Billy is demanding and annoying. He also has a cause and an inclination to act on it.
Superheroes, Billy tells Hughie, don’t really dedicate their lives to selflessly saving the world. They dedicate themselves to self-glorification and making money. They’re the strutting Big Man On Campus, the high school football team captain and prom king who thinks he’s better than everyone else and therefore doesn’t have to follow everyone else’s rules. Being saviors is simply a gig that enshrines their entitlement, and while it’s not totally a scam, it’s also not their primary motive.
The alpha superheroes in The Boys belong to an elite force called The Seven, and when they aren’t posing for smiling selfies with naïve young fans, they’re huddling with their agent Madelyn Stillwell (Elisabeth Shue). Madelyn cuts nine-figure deals with big cities for things like exclusive rights to a superhero and cares far more about the points in a merchandising operation than about, say, Robin.
The Seven could be any random superhero posse out of any comic book, TV show or movie. Its leader is Homelander (Antony Starr), and as we join the story, The Seven is about to replace a retiring member with a newbie, the aptly named Starlight (Erin Moriarty), whose superpower seems to be that she glows.
Starlight hails from the heartland, and her mother first wanted her to be a beauty pageant queen until Starlight realized she preferred to save the universe.
Mom reluctantly went along, and now the dream has come true, except that when Starlight walks wide-eyed into her first orientation session, she discovers that Homelander is less a mentor than a swaggering, sneering misogynistic pig.
That knocks some of the glow out of Starlight, and it doesn’t help when fellow Seven member Queen Maeve (Dominique McElligott) casually tells her that’s how things roll in the superhero world, kid, so you might as well get used to it.
That gives Starlight a certain cosmic empathy with Hughie and Billy, though they remain in different worlds. The only connection between Hughie and Starlight comes through a brief chance encounter in which they both confess their stories without knowing who the other is.
Still, Hughie finally becomes sufficiently outraged by the indifference of The Seven and their organization to Robin’s death that he joins The Boys, a group Billy has set up to counter and perhaps ultimately expose The Seven and their cynical marketing machine.
That’s a tough gig, first because the world loves The Seven and second because none of The Boys has superpowers.
Ironically, though, The Boys much more than The Seven embody the spirit of superheroes past.

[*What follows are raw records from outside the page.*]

Cr 2.755 12.143 11.906
Cr 8.221 12.147 11.91
Cr 7.22 2.429 12.004
Cr 1.756 2.457 12.009
Cr 3.705 9.844 12.013
Cr 9.166 9.847 12.011
B 0.596 4.273 12.312
B 6.036 4.269 12.299
Cr 0.949 6.446 12.303
Cr 6.4 6.454 12.346
B 4.892 11.678 12.306
B 10.358 11.679 12.307
Cr 4.537 13.857 12.346
Cr 10.001 13.863 12.347
Cr 9.027 1.05 13.193
Cr 3.555 1.055 13.191
Cr 1.915 8.459 13.201
Cr 7.375 8.465 13.205
B 8.779 3.183 13.467
Cr 4.43 5.024 13.486
Cr 1.036 12.442 13.488
Cr 6.498 12.437 13.491
B 3.354 3.201 13.574
Cr 9.951 5.019 13.617
B 2.738 6.365 13.582
B 8.209 6.37 13.59
B 2.111 10.591 13.609
B 7.573 10.593 13.611
B 2.738 13.794 13.605
B 8.197 13.796 13.602
Cr 1.025 0.421 13.704
Cr 6.496 0.437 13.709
Cr 5.437 2.632 13.663
Cr 4.432 7.837 13.709
Cr 9.886 7.856 13.716
Cr 0.034 10.035 13.663
Cr 5.495 10.044 13.669
Cr 10.903 2.688 13.778
Cr 7.172 4.459 13.973
Cr 3.756 11.862 13.992
Cr 9.218 11.866 13.99
B 2.05 2.235 14.129
Cr 1.638 4.456 14.093
B 7.482 2.283 14.171
B 3.456 9.684 14.185
B 8.922 9.694 14.188
N 0.044 4.246 14.94

A (213) slab with Cl added as an adsorbate (B60ClCr100), relaxed in RPBE with the first 81 atoms held:
161
Lattice="6.3232 0 0 -1.599 23.982 0 0 0 24.1389" pbc="T T F"
Cr -1.377 23.938 6.048
B 0.605 5.789 6.563
B 4.326 7.884 6.621
B 1.179 8.887 6.627
B 2.948 17.762 6.569
B 0.345 19.863 6.62
B 3.543 20.825 6.62
Cr 2.359 4.594 6.668
Cr 4.709 16.58 6.671
Cr 3.957 0.355 6.796
Cr -0.061 12.362 6.834
B 3.482 22.535 6.787
Cr 1.534 1.723 6.924
Cr 0.081 3.75 6.892
B 1.147 10.573 6.947
Cr 3.894 13.704 6.95
Cr 2.43 15.717 6.895
Cr -0.856 21.66 6.93
B 5.642 1.693 6.961
Cr 4.713 5.759 7.019
Cr 3.116 9.652 6.974
Cr 0.732 17.736 7.018
Cr 2.311 7.102 7.097
B 1.686 13.683 7.082
Cr 4.666 19.062 7.1
Cr 1.558 21.625 7.126
Cr 5.526 9.644 7.155
B 0.376 23.519 7.339
Cr 3.953 3.024 7.373
B 4.362 11.516 7.383
Cr -0.011 15.002 7.39
Cr -0.058 7.494 7.663
Cr 2.284 19.475 7.658
Cr 2.35 11.931 8.193
Cr 4.706 23.938 8.314
B 1.967 3.356 8.384
B 4.313 15.338 8.381
B 4.599 1.307 8.523
B 0.646 13.29 8.537
B 5.144 4.35 8.573
B 1.176 16.34 8.577
Cr 0.78 5.262 8.721
Cr 3.947 7.904 8.723
Cr 3.137 17.244 8.73
Cr -0.02 19.887 8.725
Cr 1.534 9.25 8.766
Cr 0.006 11.223 8.817
Cr 3.889 21.233 8.755
Cr 2.373 23.207 8.798
Cr 4.739 13.197 8.927
Cr 2.397 1.192 8.952
Cr -0.028 2.529 9.033
Cr 3.155 5.195 8.992
Cr -0.813 17.174 8.996
B 5.144 6.109 9.057
Cr 2.324 14.538 9.053
B 1.177 18.096 9.059
B 1.742 21.109 9.146
B 5.704 9.124 9.162
Cr 3.972 10.452 9.333
B 4.323 19.079 9.349
Cr 0.008 22.443 9.316
B 1.965 7.091 9.354
Cr 3.963 2.952 9.813
Cr 0.008 14.946 9.829
Cr -0.027 7.44 10.32
B 1.98 10.842 10.306
Cr 2.334 19.431 10.318
B 4.344 22.814 10.324
B 0.635 20.769 10.544
Cr 1.61 3.38 10.593
B 4.597 8.779 10.552
B 5.133 11.809 10.582
Cr 3.978 15.374 10.607
B 1.19 23.796 10.58
Cr 4.754 0.734 10.655
Cr 5.488 4.707 10.699
Cr 0.779 12.731 10.654
Cr 1.529 16.698 10.709
Cr 3.961 6.693 10.819
Cr 0 18.684 10.819
Cr 2.434 8.68 10.94
Cr 4.793 20.672 10.926
Cr 0.816 0.654 10.984
Cr -0.011 10.007 11.046
Cr 3.167 12.652 10.985
Cr 2.344 21.993 11.041
B 2.788 1.578 11.055
B 3.325 4.607 11.087
B 5.133 13.573 11.059
B -0.636 16.599 11.093
B 5.943 2.546 11.33
Cr 1.625 5.947 11.32
B 1.979 14.556 11.315
Cr 3.986 17.938 11.321
Cr 3.96 10.435 11.828
Cr 0.003 22.417 11.819
Cr 3.95 2.936 12.308
B -0.365 6.294 12.286
Cr -0.008 14.925 12.325
B 2.005 18.295 12.29
B 2.22 4.264 12.476
B 4.582 16.258 12.492
B 2.779 7.277 12.582
Cr 4.768 8.191 12.646
Cr 1.628 10.857 12.606
B -1.185 19.274 12.576
Cr 0.807 20.181 12.622
Cr 3.991 22.827 12.603
Cr 3.175 0.197 12.697
Cr -0.797 12.194 12.688
Cr 1.6 2.164 12.824
Cr 3.948 14.163 12.84
Cr 0.067 4.135 12.872
Cr 3.977 5.481 12.916
Cr 0.82 8.123 12.919
Cr 2.435 16.142 12.886
Cr 0.02 17.481 12.91
Cr 3.178 20.14 12.938
B 0.96 0.1 13.085
B 2.779 9.036 13.066
B 3.324 12.08 13.117
B -1.19 21.03 13.059
B -0.367 10.03 13.255
Cr 1.617 13.432 13.325
B 1.998 22.029 13.276
Cr 5.571 1.445 13.435
Cr 1.659 5.892 13.975
Cr 4.048 17.89 13.972
B 3.562 1.852 14.248
Cr -0.008 22.355 14.223
Cr 3.97 10.363 14.266
B -0.376 13.851 14.304
Cr 2.402 3.743 14.483
Cr 5.614 6.282 14.544
Cr 4.764 15.748 14.515
Cr 1.658 18.339 14.529
B 4.67 23.696 14.534
Cr 3.211 7.627 14.62
Cr -0.698 19.636 14.611
B 0.457 2.812 14.686
Cr 4.807 3.73 14.666
Cr 1.519 9.636 14.748
Cr 0.065 11.663 14.715
B 2.281 11.695 14.677
Cr 0.86 15.712 14.708
Cr 2.496 23.684 14.703
Cr 1.657 1.029 14.793
Cr 3.964 13.037 14.842
B 2.841 14.84 14.857
Cr 3.972 21.651 14.859
B 0.422 4.497 15.01
B 3.6 5.503 15.019
Cr 5.565 8.792 14.971
B 2.779 16.552 15.015
B -0.34 17.508 15.013
B 3.397 19.588 15.044
Cr 1.628 20.797 15.036
B 0.996 7.596 15.076
Cr 1.379 13.434 15.589
Cl 2.554 22.278 16.691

They’re determined and resourceful. They also seem to generally operate on the side of right, though The Boys will never be confused with choir boys.
At times their motto seems to be “by any means necessary,” which correctly suggests that things can get rough out there. Things also get fairly graphic, in violence, sex, and language.
Then on top of this basic throwdown, Madelyn and her corporation also are sitting on at least one major secret that, if revealed, could undermine their whole operation.
The Boys walks a line, not always thin, between comic satire and a much darker story about what happens when we want to trust leaders and public figures so much that we become blind to the possibility they might not be what they seem.
That’s a cosmic dilemma worthy of a whole comic book series, which is how The Boys began 13 years ago. It’s taken almost that long to shape-shift it into a TV series, and while that kind of long incubation often does not bode well, here, it plays out heroically.